At that point PG&E stopped being nice. PG&E bankrolled a $1 million phony front called “Stop the Power Grab” that set up an office in Manteca. They spent $1 million they collected from customers such as those in Manteca, Ripon, and Escalon to fight SSJID to try and smear local leaders.
When that didn’t work they resorted to what might politely be called corporate espionage and hacked into SSJID computers to steal critical files and data related to SSJID’s bid to establish retail electrical service. Forced into a corner by a pending FBI investigation, PG&E quickly admitted no wrong doing but wrote a check in excess of $220,000 to cover SSJID’s damages incurred by their need to conduct extensive forensic work to determine exactly what documents PG&E secured in the old-fashioned way by hiring a consulting firm to do its dirty work.
You can thank SSJID, by the way, for unmasking deception in a proposed PG&E rate hike earlier this decade. The SSJID invested proceeds from the Tri-Dam Project to hire specialized experts who went through the PG&E rate increase proposal submitted to the California Public Utilities Commission — the state agency that is supposed to look after the best interest of ratepayers. They also looked at previous rate increases that were granted.
Thanks to their sleuthing the proposed $100 million plus rate hike was slashed by two thirds and customers of PG&E in SSJID territory and throughout Northern California saved significant money.
The SSJID effort also provided an early clue that not only could PG&E not be trusted but safety clearly took backseat to profits. That’s because they found verbiage in the proposed rate hike filing to justify part of the envisioned charges that were to replace thousands of failing power poles. They were the same power poles PG&E said it would replace when they were granted a previous rate increase.
Gee, perhaps PG&E executives found a way to turn the previous portion of a rate hike authorized expressly for safety purposes into more profit.
PG&E back at the dawn of the century told the CPUC of the 2.3 million power poles they owned at the time, they needed funds from ratepayers to replace 46,000 a year. Mind you this was an observation made by PG&E’s own experts based on power poles needing to be replaced every 50 years.
Rates approved by the CPUC at the time provided ample money to replace 45,000 power poles a year. A number of years later PG&E’s own experts testified before the CPUC that the for-profit utility replaced just 15,000 poles a year in 2002 and 2003. Then in 2004 they cut the number of aging poles they actually replaced to only 3,300 poles. Where did the money go? This is the same time PG&E was in Chapter 11 proceedings — the step prior to bankruptcy — after the brass drove the utility into the ground under deregulation.

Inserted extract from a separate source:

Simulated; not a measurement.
{"formula": "BaCuAsF", "space_group": "P4/nmm", "property": "electric field gradients and quadrupole couplings", "method": {"name": "r²SCAN", "program": "dft", "known_error": "In our tests on 74 crystals, 83 quadrupole couplings of various elements lay typically 10% from the measured ones, and within 25% four times in five, though small ones can be far off."}, "notes": ["The gradients are for atoms at rest. Vzz is the tensor's principal value of largest size. A coupling is the size of eQVzz/h, for the isotope's tabulated quadrupole moment Q (Stone, IAEA, INDC(NDS)-0833, 2021)."], "caution": "Some of these results are doubtful; see the notes after them.", "values": {"sites": {"Ba": {"Vzz_1e21_V_per_m2": -1.56, "asymmetry": 0.0, "isotope": "137Ba", "quadrupole_coupling_size_MHz": 8.93, "highest_NQR_line_MHz": 4.46}, "Cu": {"Vzz_1e21_V_per_m2": -0.24, "asymmetry": 0.0, "Vzz_axis": "along c", "isotope": "63Cu", "quadrupole_coupling_size_MHz": 1.26, "highest_NQR_line_MHz": 0.628}, "As": {"Vzz_1e21_V_per_m2": 2.28, "asymmetry": 0.0, "isotope": "75As", "quadrupole_coupling_size_MHz": 17.1, "highest_NQR_line_MHz": 8.56}, "F": {"Vzz_1e21_V_per_m2": 1.01, "asymmetry": 0.0}}}, "structure": {"origin_choice": 2, "cell": {"a": 4.256, "c": 9.018}, "sites": [["Ba", "2c", 0.25, 0.25, 0.3273], ["Cu", "2a", 0.75, 0.25, 0], ["As", "2c", 0.25, 0.25, 0.8659], ["F", "2b", 0.75, 0.25, 0.5]], "relaxed_in": "r²SCAN", "starting_structure": "a calculated one, made by putting other elements into a structure from the Materials Project or the Crystallography Open Database and relaxing it with the learned potential PET-OMat"}, "ground_state": {"method": "r²SCAN", "program": "dft", "energy_above_hull_meV_per_atom": 11, "magnetic_order": "none"}, "notes_on_the_results": {"notes": ["At Cu, a coarser mesh of k-points changes the gradient by 20%.", "By Löwdin's projections, Cu's d orbitals hold 9.68 electrons, and dxy + dx²−y² − (dxz + dyz)/2 − dz² is −0.05, with z along the axis of Vzz. These counts move charge from anions to cations, so they compare only between sites with like neighbours, and to about 0.03 electron. A positive imbalance makes Vzz more positive, but uneven p orbitals, which aren't counted, often outweigh it.", "At Ba, As and F, a coarser mesh of k-points may change the gradient by up to a quarter, or by 0.04 × 10²¹ V/m² where it is small."]}, "run_times": {"this_property": ["r²SCAN single point with electric field gradients (8 atoms, 2,352 k-points): 15 s on 16 vCPUs (AMD EPYC).", "r²SCAN single point with electric field gradients (8 atoms, 1,152 k-points): 26 s on 4 vCPUs (AMD EPYC).", "r²SCAN single point (8 atoms, 512 k-points): 20 s on 4 vCPUs (AMD EPYC).", "Together these used 7.1 vCPU-minutes."]}}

The settlement in bankruptcy court ended up costing PG&E customers on average more than $1,300 over a decade paying for electricity at above market rates. PG&E customers, besides enjoying outlandishly high rates compared to other utilities got to enjoy rolling blackouts. The CEO and top brass who drove PG&E to the brink of bankruptcy got $12 million in bonuses for not abandoning their personal gravy train.
And none of this includes PG&E’s 2010 handiwork that leveled a San Bruno neighborhood killing eight people and injuring 58. Now, nine years later, prosecutors are considering criminal charges against PG&E as it has come out the utility has once again reneged on legally binding promises they agreed to regarding safety practices stemming from a settlement over the San Bruno debacle.
How much more does PG&E have to do before the California Legislature steps in? Maybe if the next fire connected with faulty PG&E equipment compounded by its cavalier corporate attitude toward public safety destroys the neighborhoods of wealthy political donors and perhaps kills a few “moneyed” people, they might step in and bust up PG&E.